* _Your instructions_: Only the count should appear in your answer: how many lines of the data below contain the word "potential"?

* _Data provided_:
☆ ☆ ☆ ☆ ☆

DFT results

Ba3SrAl2Nb2O12 (space group I4mm, No. 107)
functional: rSCAN
remark: doubtful: it includes the strain energy of another functional's geometry
E_mix (ref. Sr2AlNbO6 and Ba2AlNbO6, both P4/mmm): 2.614 meV/atom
molybdenum monophosphide (P63/mmc), +1% isotropic strain within the (0001) plane / LDA / volume: 14.2 Å³/atom [experiment: unstrained MoP (P-6m2): volume = 14.35 Å³/atom (diffraction)]
ordered W0.75Mo0.25O3 (Pmm2) / SevenNet-0 (machine-learned potential) / volume: 14.5 Å³/atom
Zn2SSe (P-4m2), -1.5% biaxial strain in the (100) plane / PET-MAD-S 1.6 (machine-learned potential) / volume: 20.7 Å³/atom
Li2InPb (P63/mmc) / PBEsol / volume: 24.2 Å³/atom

☆ ☆ ☆ ☆ ☆

* _Result for this task_: 2